◆ PROBLEM REQUIREMENTS
List all the numbered factors that the article on the use and misuse of DeJesus, found below, gives as aids in deciding whether RSUs were granted for an employee's past services or as incentive for future services.

◆ DOCUMENT PASSAGE
New York Law Journal: Splitting the Stock: The Use and Misuse of DeJesus

Lisa’s latest article in The New York Law Journal is “Splitting the Stock: The Use and Misuse of ‘DeJesus'”, co-authored with partner Kevin Connolly and associate Rowan DeGasperis, Esq.

Read it here:

Splitting the Stock: The Use and Misuse of DeJesus

 

By: Lisa Zeiderman, Esq., Kevin Connolly, Esq., and Rowan DeGasperis, Esq.

 

Restricted Stock Units (RSUs) are often the most complex assets to divide in matrimonial cases.  They are also assets often overlooked by matrimonial attorneys during the division of assets as well as in the drafting of prenuptial and postnuptial agreements.  When addressing the distribution of RSUs, the Court of Appeals decision in DeJesus v. DeJesus is a key precedent, but is not always the answer.  In an era where RSUs and deferred compensation are increasingly complex, it is essential that matrimonial attorneys understand when and how to properly apply DeJesus, both when drafting agreements and equitably dividing assets.

 

In DeJesus, the Court of Appeals addressed whether and to what extent an interest in RSUs provided by a spouse’s employer should be marital property for purposes of equitable distribution, where the RSUs were granted during the marriage but were contingent upon the spouse’s continued employment with the company after the date of commencement of the divorce.  The Court of Appeals ultimately adopted a four-tiered analysis to determine spousal rights in unvested RSUs.  The steps are as follows:

 

  1. Determine whether and to what extent the RSUs were granted as compensation for the employee’s past services, or as incentive for the employee’s future services.

 

  1. Label as marital property portions of compensatory RSUs earned by the titled spouse during the marriage and before the time of grant.

 

  1. Label as marital property portions of incentive RSUs by a time rule described as a fraction where the denominator represents the time from the date of the grant to the date of first possible exercise, typically the vesting date, and the numerator represents the time from the date of the grant to the date of commencement of the divorce action.

 

  1. Equitably distribute marital property.

 

Accordingly, the first step in equitably distributing RSUs is to discern whether and to what extent the RSUs were granted as compensation for the employee’s past services, or as incentive for the employee’s future services.  The DeJesus Court offered a list of non-exhaustive factors to aid in such determination, including: (1) whether the RSUs are offered as a bonus or as an alternative to fixed salary; (2) whether the value or quantity of the employee’s shares is tied to future performance or based upon past performance; and (3) whether the stock plan is being used to attract key personnel from other companies.

 

If it is determined that the RSUs were granted to the employee during the marriage as incentive for continued employment, the next step is to apply the DeJesus time-rule formula to calculate the marital value described as, “the numerator is the period of time from the date of the grant until the end of the marriage, which is the earlier of the date of the separation agreement or the commencement of the matrimonial action and the denominator is the period of time from the date of the grant until the stock plan matures.”

◆ SOURCE DATA
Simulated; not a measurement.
{"formula": "La3Y2Sb3", "space_group": "P6_3/mcm", "property": "Bader charges", "method": {"name": "r²SCAN+rVV10, with Bader's analysis of the density", "program": "our DFT code", "known_error": "In our tests on over 100 crystals, our DFT code's and VASP's mean charges of an element differed by 0.01 e in the median, and by about 0.3 e at most, in perchlorates, where our DFT code's match a calculation with all the electrons."}, "notes": ["A Bader charge is not an oxidation state: in a salt it's usually smaller, and in an alloy it also counts how the atoms share the space.", "Our own script averages the atoms' charges, and gives any maximum of the density on a bond between two like atoms of a non-metal or metalloid to those atoms.", "Electrons between the atoms, as in an electride, count as an atom's unless the density has a maximum there.", "The values leave out spin–orbit coupling."], "caution": "The crystal's structure or ground state is in some doubt; see the notes after the results.", "values": {"mean_charges_e": {"La": 1.11, "Y": 1.3, "Sb": -1.89}, "mean_basin_volumes_Å3": {"La": 28.0, "Y": 19.3, "Sb": 39.6}, "electrons_outside_the_atoms_per_formula_unit": 0.28}, "structure": {"cell": {"a": 9.301, "c": 6.542}, "sites": [["La", "6g", 0.2507, 0, 0.25], ["Y", "4d", "1/3", "2/3", 0], ["Sb", "6g", 0.6068, 0, 0.25]], "relaxed_in": "r²SCAN+rVV10", "starting_structure": "a calculated one from the Alexandria database"}, "ground_state": {"method": "r²SCAN+rVV10", "program": "our DFT code", "energy_above_hull_meV_per_atom": 33, "magnetic_order": "antiferromagnetic", "kind_of_order_is_decided_in_this_method": false}, "notes_on_the_results": {"notes": ["The density has maxima away from the nuclei, whose 0.28 electrons per formula unit belong to no atom.", "The remaining notes are on the crystal's structure and ground state.", "The magnetic order is undecided, since the lowest states are too close to rank with confidence. DFT often gives a metal weak moments that the real one lacks, so this one's may not be real."]}, "run_times": {"this_property": ["Our DFT code, r²SCAN+rVV10 single point with Bader charges (32 atoms, 144 k-points, spin-polarised): 8.5 min on 16 vCPUs (AMD EPYC)."]}}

◆ RESULT OF THIS EXERCISE
The article gives three factors:
- whether the RSUs are offered as a bonus or as an alternative to fixed salary;
- whether the value or quantity of the employee's shares is tied to future performance or based upon past performance;
- whether the stock plan is being used to attract key personnel from other companies.